After finding the line that contains "Task: estimate the RPBE//rev-vdW-DF2" in the material below, print that line and all subsequent lines exactly, up to and including the last.
__________________________________________________
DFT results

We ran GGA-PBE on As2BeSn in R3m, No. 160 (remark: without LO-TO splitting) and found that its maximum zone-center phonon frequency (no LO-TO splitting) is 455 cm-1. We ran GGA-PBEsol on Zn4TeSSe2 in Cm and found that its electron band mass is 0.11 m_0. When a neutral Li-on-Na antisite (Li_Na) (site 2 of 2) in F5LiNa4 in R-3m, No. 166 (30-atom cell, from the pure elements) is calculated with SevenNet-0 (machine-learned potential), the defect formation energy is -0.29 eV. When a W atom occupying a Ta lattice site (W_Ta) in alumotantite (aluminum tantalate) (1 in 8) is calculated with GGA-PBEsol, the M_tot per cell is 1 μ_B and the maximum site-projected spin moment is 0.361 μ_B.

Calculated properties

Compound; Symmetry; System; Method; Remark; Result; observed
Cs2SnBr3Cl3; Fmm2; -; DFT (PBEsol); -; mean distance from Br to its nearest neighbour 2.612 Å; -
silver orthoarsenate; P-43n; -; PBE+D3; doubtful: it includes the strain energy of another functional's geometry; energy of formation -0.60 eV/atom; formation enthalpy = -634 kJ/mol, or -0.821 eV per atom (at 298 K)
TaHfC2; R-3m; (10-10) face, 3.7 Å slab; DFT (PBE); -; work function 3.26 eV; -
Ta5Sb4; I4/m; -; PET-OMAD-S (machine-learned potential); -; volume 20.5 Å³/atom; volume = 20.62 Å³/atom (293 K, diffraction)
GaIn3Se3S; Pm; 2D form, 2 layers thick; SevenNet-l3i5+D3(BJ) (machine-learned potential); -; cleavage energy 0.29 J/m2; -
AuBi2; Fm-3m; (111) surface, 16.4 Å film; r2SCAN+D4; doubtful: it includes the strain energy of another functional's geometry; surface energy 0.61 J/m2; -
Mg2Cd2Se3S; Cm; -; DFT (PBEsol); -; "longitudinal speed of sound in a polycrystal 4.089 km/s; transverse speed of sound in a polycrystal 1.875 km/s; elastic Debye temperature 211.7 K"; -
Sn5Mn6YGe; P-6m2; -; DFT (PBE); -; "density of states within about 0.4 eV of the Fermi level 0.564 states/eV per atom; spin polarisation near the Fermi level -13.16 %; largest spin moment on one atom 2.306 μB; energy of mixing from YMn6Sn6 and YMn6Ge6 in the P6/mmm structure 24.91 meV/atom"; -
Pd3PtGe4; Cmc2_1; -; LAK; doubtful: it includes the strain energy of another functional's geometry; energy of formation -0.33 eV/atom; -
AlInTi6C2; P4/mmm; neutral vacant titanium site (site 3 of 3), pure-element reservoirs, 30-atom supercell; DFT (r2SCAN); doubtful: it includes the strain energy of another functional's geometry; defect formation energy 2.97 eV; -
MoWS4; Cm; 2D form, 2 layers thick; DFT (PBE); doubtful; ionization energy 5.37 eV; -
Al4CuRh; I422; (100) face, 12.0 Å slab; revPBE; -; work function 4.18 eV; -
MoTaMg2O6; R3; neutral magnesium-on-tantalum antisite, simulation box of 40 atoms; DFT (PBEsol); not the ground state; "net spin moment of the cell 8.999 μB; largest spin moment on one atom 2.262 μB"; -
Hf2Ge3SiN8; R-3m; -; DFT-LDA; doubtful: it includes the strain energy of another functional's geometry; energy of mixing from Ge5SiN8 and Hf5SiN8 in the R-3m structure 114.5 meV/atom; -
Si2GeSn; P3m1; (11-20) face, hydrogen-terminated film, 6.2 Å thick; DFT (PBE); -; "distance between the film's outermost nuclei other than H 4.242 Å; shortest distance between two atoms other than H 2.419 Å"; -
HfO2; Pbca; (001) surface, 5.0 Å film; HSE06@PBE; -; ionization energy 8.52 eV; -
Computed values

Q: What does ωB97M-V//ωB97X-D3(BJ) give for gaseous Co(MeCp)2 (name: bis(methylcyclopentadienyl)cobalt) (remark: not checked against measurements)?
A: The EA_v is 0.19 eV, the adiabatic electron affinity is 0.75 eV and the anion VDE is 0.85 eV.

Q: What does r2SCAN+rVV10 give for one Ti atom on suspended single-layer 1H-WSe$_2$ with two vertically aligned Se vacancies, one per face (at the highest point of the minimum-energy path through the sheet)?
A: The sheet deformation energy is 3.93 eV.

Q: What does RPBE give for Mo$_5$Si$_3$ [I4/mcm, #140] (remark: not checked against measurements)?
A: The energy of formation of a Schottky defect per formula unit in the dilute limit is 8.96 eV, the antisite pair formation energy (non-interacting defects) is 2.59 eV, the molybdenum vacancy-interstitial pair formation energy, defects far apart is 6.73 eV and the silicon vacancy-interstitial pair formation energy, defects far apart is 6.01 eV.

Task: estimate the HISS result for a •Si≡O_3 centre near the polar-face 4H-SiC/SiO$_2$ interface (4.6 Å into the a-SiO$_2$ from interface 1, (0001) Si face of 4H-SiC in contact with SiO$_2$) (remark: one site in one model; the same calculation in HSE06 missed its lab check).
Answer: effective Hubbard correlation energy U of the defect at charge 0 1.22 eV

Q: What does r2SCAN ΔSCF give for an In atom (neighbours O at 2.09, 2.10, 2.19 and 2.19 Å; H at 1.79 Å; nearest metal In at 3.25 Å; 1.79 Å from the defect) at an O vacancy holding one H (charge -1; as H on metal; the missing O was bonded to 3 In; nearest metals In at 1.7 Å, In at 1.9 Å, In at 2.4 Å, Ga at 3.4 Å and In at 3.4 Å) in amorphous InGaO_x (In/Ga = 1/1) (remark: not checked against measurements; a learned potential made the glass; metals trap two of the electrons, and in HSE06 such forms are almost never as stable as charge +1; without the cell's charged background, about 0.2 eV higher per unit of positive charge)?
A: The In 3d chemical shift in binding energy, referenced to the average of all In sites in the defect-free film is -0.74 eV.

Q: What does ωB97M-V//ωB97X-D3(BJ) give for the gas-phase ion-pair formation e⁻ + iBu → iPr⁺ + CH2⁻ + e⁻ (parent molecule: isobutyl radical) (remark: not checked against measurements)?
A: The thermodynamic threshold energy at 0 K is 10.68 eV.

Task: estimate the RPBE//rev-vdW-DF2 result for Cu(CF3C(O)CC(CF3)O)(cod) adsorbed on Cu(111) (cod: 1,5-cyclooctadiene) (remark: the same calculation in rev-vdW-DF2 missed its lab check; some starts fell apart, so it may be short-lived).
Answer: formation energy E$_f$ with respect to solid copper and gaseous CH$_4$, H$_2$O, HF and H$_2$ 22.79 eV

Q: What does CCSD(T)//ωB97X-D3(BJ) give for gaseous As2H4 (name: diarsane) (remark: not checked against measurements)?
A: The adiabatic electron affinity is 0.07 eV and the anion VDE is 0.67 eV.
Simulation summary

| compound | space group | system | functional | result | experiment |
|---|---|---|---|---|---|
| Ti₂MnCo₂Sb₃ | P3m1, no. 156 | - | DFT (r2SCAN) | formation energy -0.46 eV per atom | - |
__________________________________________________
Reply:
Task: estimate the RPBE//rev-vdW-DF2 result for Cu(CF3C(O)CC(CF3)O)(cod) adsorbed on Cu(111) (cod: 1,5-cyclooctadiene) (remark: the same calculation in rev-vdW-DF2 missed its lab check; some starts fell apart, so it may be short-lived).
Answer: formation energy E$_f$ with respect to solid copper and gaseous CH$_4$, H$_2$O, HF and H$_2$ 22.79 eV

Q: What does CCSD(T)//ωB97X-D3(BJ) give for gaseous As2H4 (name: diarsane) (remark: not checked against measurements)?
A: The adiabatic electron affinity is 0.07 eV and the anion VDE is 0.67 eV.
Simulation summary

| compound | space group | system | functional | result | experiment |
|---|---|---|---|---|---|
| Ti₂MnCo₂Sb₃ | P3m1, no. 156 | - | DFT (r2SCAN) | formation energy -0.46 eV per atom | - |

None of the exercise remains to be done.